● Exercise instructions:
The first line of the entries below, the line containing "a-axis length: 3.129 Å", and every line between them should be repeated exactly, and nothing else.

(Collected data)
—————
## tetrataenite (NiFe), -4.5% biaxial strain in the (001) plane
PBEsol results
remark: without LO-TO splitting
highest-frequency Γ mode without LO–TO splitting: 309 cm^-1

## Pt6GaAs [P4/mmm]
LDA results
mean density of states in a window of roughly ±0.2 eV centred on E_F: 0.700 states/eV per atom

## CoNiCu2 [P3m1, no. 156]
LDA results
mean density of states in a window of roughly ±0.2 eV centred on E_F: 0.949 states/eV per atom
average Fermi velocity: 3.107 10⁵ m/s
near-E_F spin polarization: -64.23 %
highest spin moment of any atom: 1.695 μB

## VFeSb [F-43m]
r²SCAN results
remark: doubtful: a missing or small moment may come from starting with too little spin, or none
elastic stiffness coefficient c44: 52.14 GPa

## rutile germanium oxide [P4_2/mnm, no. 136], -1% uniaxial strain along [001]
HSE06@PBE results
calculated direct gap E_g,dir: 3.578 eV
experimental value: unstrained GeO2 (rutile, P42/mnm): band gap = 4.68 eV (10 K, optical absorption)

## ordered In0.5Ga0.5Se [R3m, no. 160], +3% uniaxial strain along [1-100]
r2SCAN+D3(BJ) results
total energy per atom referenced to zero strain: 5.243 meV per atom
longitudinal stress in uniaxial tension (+) or compression (−): 2.111 GPa

## β-cobalt metal
PBE results
bulk modulus K: 215 GPa
experimental value: bulk modulus = 182 GPa (300 K)

## RuNbO4 [Cmmm], at 5 GPa
PET-OMat-S (machine-learned potential) results
volume: 11 Å³/atom

## ordered Sc0.75Al0.25N [R-3m, no. 166]
PBE results
a-axis length: 3.129 Å
cell parameter along the c axis: 30.49 Å
mass per unit volume: 4.199 g/cm3
mean NN distance: 2.196 Å

## La2PbSnS6 [P2_1/c, no. 14]
RPBE results
mean density of states in a window of roughly ±0.4 eV centred on E_F: 0.204 states/eV per atom

## NbV3O8 [Pmmm, no. 47], +4.5% shear strain between [100] and [010]
SevenNet-0 (machine-learned potential) results
total energy per atom referenced to zero strain: 1.839 meV per atom
shear stress: 1.588 GPa

## InAlPSb [P3m1, no. 156]
PET-OMat-S (machine-learned potential) results
volume: 28 Å³/atom

## NaMnP [P4/nmm, no. 129]
PBEsol results
mean density of states in a window of roughly ±0.2 eV centred on E_F: 0.523 states/eV per atom
near-E_F spin polarization: -34.66 %
Voigt–Reuss–Hill shear modulus: 34.59 GPa
Young's modulus E in the Hill approximation: 84.23 GPa
elastic stiffness coefficient c11: 107.8 GPa
elastic stiffness coefficient c12: 73.01 GPa

## TaNbSe5 [Cmcm]
PBE results
volume: 40 Å³/atom

## ordered Ir2Ge0.75Si0.25 [Pmm2, no. 25]
MACE-MPA-0 (machine-learned potential) results
volume: 14 Å³/atom

## delafossite CuYO2 [R-3m, no. 166]
PBEsol results
lowest ω_opt(Γ) (< 0 if imaginary): 123.0 cm^-1
mean high-frequency relative permittivity: 5.027
static refractive index n(0) averaged over directions: 2.242
double refraction (n_e − n_o): -0.137

## Al3PAs2 [I-4m2]
RPBE results
lowest ω_opt(Γ) (< 0 if imaginary): 94.54 cm^-1
mean high-frequency relative permittivity: 8.940
static refractive index n(0) averaged over directions: 2.990

## ilmenite-type zinc tin trioxide [R-3, no. 148]
PBEsol results
a-axis length: 5.315 Å
cell parameter along the c axis: 14.04 Å
mass per unit volume: 6.731 g/cm3
mean NN distance: 2.033 Å
experimental value: a = 5.284, c = 14.091 Å (ilmenite, powder X-ray diffraction)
—————
● Task solution:
## tetrataenite (NiFe), -4.5% biaxial strain in the (001) plane
PBEsol results
remark: without LO-TO splitting
highest-frequency Γ mode without LO–TO splitting: 309 cm^-1

## Pt6GaAs [P4/mmm]
LDA results
mean density of states in a window of roughly ±0.2 eV centred on E_F: 0.700 states/eV per atom

## CoNiCu2 [P3m1, no. 156]
LDA results
mean density of states in a window of roughly ±0.2 eV centred on E_F: 0.949 states/eV per atom
average Fermi velocity: 3.107 10⁵ m/s
near-E_F spin polarization: -64.23 %
highest spin moment of any atom: 1.695 μB

## VFeSb [F-43m]
r²SCAN results
remark: doubtful: a missing or small moment may come from starting with too little spin, or none
elastic stiffness coefficient c44: 52.14 GPa

## rutile germanium oxide [P4_2/mnm, no. 136], -1% uniaxial strain along [001]
HSE06@PBE results
calculated direct gap E_g,dir: 3.578 eV
experimental value: unstrained GeO2 (rutile, P42/mnm): band gap = 4.68 eV (10 K, optical absorption)

## ordered In0.5Ga0.5Se [R3m, no. 160], +3% uniaxial strain along [1-100]
r2SCAN+D3(BJ) results
total energy per atom referenced to zero strain: 5.243 meV per atom
longitudinal stress in uniaxial tension (+) or compression (−): 2.111 GPa

## β-cobalt metal
PBE results
bulk modulus K: 215 GPa
experimental value: bulk modulus = 182 GPa (300 K)

## RuNbO4 [Cmmm], at 5 GPa
PET-OMat-S (machine-learned potential) results
volume: 11 Å³/atom

## ordered Sc0.75Al0.25N [R-3m, no. 166]
PBE results
a-axis length: 3.129 Å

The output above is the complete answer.